> **Selected text**:
=-=-=

In the spring of 1968, FBI Director J. Edgar Hoover announced to his agents that COINTELPRO, the counter-intelligence program established in 1956 to combat communists, should focus on preventing the rise of a “Black ‘messiah’” who sought to “unify and electrify the militant black nationalist movement.”

Congressman Adam Clayton Powell Jr. (D-Harlem), right, gestures emphatically as he speaks outside the National Memorial African Bookstore in the Harlem section of New York, 1965. AP

The program, Hoover insisted, should target figures as ideologically diverse as the Black Power activist Stokely Carmichael (later Kwame Ture), Martin Luther King Jr., and Nation of Islam leader Elijah Muhammad.

Just a few months later, in October 1968, Hoover penned another memo warning of the urgent menace of a growing Black Power movement, but this time the director focused on the unlikeliest of public enemies: black independent booksellers.

In a one-page directive, Hoover noted with alarm a recent “increase in the establishment of black extremist bookstores which represent propaganda outlets for revolutionary and hate publications and culture centers for extremism.”

=-=-=

> **Problems to work on**:
A: List every figure whom, according to the text about Hoover and COINTELPRO, Hoover insisted the program should target.
B: In the text about Hoover and COINTELPRO, which group did the director focus on in his October 1968 memo?

=-=-=

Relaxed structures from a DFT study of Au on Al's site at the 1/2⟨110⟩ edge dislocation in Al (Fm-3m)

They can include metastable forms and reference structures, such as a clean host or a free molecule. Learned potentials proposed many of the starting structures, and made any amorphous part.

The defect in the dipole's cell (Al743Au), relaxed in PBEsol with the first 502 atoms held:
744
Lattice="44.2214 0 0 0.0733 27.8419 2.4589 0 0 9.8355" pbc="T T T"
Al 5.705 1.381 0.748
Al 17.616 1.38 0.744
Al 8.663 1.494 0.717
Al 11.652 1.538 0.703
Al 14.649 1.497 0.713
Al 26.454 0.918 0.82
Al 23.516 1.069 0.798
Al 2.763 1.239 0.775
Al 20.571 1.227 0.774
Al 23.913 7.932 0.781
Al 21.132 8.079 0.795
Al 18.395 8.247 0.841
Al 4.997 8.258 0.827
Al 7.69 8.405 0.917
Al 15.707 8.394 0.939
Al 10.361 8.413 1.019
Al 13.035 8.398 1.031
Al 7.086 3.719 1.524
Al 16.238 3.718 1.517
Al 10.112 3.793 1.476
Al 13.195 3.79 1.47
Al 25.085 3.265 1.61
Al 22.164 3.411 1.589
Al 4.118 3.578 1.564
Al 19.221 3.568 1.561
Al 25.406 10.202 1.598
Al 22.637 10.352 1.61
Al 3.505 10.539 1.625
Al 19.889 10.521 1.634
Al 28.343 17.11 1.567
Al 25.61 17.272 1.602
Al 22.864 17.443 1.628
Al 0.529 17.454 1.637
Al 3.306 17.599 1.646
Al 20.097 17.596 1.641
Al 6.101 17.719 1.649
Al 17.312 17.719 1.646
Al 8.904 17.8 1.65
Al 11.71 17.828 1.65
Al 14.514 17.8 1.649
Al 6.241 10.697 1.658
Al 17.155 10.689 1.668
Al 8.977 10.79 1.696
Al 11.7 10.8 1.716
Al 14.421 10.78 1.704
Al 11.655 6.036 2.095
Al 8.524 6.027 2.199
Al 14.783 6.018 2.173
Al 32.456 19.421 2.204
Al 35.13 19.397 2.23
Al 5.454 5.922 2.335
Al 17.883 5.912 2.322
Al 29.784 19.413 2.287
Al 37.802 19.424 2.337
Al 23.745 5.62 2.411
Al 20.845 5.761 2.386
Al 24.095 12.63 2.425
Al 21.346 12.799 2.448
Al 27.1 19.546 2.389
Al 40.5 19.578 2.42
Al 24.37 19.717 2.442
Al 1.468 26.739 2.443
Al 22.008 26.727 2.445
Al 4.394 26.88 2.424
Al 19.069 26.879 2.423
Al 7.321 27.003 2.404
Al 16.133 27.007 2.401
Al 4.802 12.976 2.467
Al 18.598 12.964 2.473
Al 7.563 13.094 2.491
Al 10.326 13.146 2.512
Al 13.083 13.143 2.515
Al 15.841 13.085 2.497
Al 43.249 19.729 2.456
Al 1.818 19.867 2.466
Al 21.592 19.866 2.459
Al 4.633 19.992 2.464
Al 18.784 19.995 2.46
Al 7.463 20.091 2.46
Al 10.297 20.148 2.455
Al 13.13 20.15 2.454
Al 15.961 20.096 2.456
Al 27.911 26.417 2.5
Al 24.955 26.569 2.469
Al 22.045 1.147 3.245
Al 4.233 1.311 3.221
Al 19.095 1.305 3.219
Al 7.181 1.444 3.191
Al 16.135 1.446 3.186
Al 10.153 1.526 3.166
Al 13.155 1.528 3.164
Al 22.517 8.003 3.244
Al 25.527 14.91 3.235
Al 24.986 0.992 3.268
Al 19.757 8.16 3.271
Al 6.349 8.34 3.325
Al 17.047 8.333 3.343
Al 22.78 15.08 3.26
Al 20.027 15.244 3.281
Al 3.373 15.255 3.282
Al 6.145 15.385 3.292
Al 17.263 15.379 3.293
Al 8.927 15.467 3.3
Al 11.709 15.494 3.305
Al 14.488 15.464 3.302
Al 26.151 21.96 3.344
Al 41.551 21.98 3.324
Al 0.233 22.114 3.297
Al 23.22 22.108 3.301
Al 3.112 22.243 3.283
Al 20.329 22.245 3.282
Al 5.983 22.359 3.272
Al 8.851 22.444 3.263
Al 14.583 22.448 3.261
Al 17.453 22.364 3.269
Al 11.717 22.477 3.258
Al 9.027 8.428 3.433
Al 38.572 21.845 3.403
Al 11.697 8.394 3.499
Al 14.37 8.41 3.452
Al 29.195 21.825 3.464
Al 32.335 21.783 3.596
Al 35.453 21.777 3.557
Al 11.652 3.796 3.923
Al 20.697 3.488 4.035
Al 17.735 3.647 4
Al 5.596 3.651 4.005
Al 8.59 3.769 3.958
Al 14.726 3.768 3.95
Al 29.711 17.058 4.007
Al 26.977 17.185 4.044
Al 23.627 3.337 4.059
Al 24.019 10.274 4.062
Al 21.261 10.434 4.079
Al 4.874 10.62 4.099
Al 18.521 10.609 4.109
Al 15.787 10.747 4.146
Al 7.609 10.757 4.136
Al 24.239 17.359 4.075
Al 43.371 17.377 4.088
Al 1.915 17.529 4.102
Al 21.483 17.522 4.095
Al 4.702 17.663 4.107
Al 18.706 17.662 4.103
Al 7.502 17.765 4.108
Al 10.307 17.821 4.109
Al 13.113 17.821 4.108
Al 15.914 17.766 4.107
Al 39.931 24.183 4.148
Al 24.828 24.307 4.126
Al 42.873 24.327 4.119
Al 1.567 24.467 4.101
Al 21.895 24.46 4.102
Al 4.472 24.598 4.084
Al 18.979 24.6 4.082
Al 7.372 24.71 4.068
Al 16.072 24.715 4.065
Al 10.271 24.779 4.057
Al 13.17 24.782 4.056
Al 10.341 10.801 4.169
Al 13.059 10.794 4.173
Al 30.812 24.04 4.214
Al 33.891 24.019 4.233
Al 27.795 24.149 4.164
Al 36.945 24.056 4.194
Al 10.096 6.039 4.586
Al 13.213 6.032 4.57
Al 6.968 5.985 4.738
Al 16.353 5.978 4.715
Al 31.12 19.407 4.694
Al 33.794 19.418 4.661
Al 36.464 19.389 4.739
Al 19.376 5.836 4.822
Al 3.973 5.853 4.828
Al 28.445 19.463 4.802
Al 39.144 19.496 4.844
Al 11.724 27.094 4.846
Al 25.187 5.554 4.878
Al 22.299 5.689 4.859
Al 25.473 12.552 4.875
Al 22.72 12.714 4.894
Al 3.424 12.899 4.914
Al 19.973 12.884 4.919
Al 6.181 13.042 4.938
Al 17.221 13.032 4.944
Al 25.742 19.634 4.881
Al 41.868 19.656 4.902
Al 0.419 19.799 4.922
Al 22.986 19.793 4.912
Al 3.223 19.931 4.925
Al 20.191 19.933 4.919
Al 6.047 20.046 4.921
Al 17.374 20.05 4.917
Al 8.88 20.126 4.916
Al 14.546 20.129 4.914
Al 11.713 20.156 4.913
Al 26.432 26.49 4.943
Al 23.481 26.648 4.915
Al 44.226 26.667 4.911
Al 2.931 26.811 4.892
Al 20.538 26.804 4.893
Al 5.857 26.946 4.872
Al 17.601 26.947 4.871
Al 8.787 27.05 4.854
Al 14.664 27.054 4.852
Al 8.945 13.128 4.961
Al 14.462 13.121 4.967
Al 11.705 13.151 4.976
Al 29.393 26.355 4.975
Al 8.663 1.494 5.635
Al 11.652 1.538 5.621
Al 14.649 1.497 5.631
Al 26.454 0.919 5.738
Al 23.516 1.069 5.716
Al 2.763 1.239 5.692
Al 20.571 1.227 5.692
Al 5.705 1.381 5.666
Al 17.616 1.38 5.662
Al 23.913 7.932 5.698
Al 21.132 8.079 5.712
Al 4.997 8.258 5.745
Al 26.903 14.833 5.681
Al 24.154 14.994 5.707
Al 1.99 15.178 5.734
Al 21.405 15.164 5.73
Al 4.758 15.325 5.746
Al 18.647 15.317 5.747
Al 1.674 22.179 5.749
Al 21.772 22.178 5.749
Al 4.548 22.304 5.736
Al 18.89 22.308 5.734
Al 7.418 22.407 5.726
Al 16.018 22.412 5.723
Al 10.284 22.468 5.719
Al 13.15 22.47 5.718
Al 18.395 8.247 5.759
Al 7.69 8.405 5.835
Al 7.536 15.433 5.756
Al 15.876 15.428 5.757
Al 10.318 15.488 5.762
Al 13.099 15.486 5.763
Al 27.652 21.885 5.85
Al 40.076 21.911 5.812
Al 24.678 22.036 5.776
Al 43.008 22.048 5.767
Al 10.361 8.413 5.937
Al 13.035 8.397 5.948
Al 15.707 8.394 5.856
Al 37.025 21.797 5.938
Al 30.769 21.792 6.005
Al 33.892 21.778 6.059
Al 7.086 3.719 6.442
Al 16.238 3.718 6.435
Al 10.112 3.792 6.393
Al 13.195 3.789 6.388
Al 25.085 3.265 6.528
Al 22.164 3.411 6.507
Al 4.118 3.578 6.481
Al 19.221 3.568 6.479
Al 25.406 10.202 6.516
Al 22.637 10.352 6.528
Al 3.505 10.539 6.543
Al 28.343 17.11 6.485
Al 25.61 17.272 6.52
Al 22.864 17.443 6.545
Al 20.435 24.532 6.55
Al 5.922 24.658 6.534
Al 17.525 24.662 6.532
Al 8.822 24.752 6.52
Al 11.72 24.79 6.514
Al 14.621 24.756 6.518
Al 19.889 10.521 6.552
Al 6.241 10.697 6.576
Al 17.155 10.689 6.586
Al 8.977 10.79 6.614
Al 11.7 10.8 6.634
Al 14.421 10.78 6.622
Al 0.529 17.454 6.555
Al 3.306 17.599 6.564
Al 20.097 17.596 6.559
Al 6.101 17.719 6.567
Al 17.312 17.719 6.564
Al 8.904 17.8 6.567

=-=-=

> **Answers to this exercise**:
A: Stokely Carmichael (later Kwame Ture), Martin Luther King Jr., and Elijah Muhammad.

B: Black independent booksellers.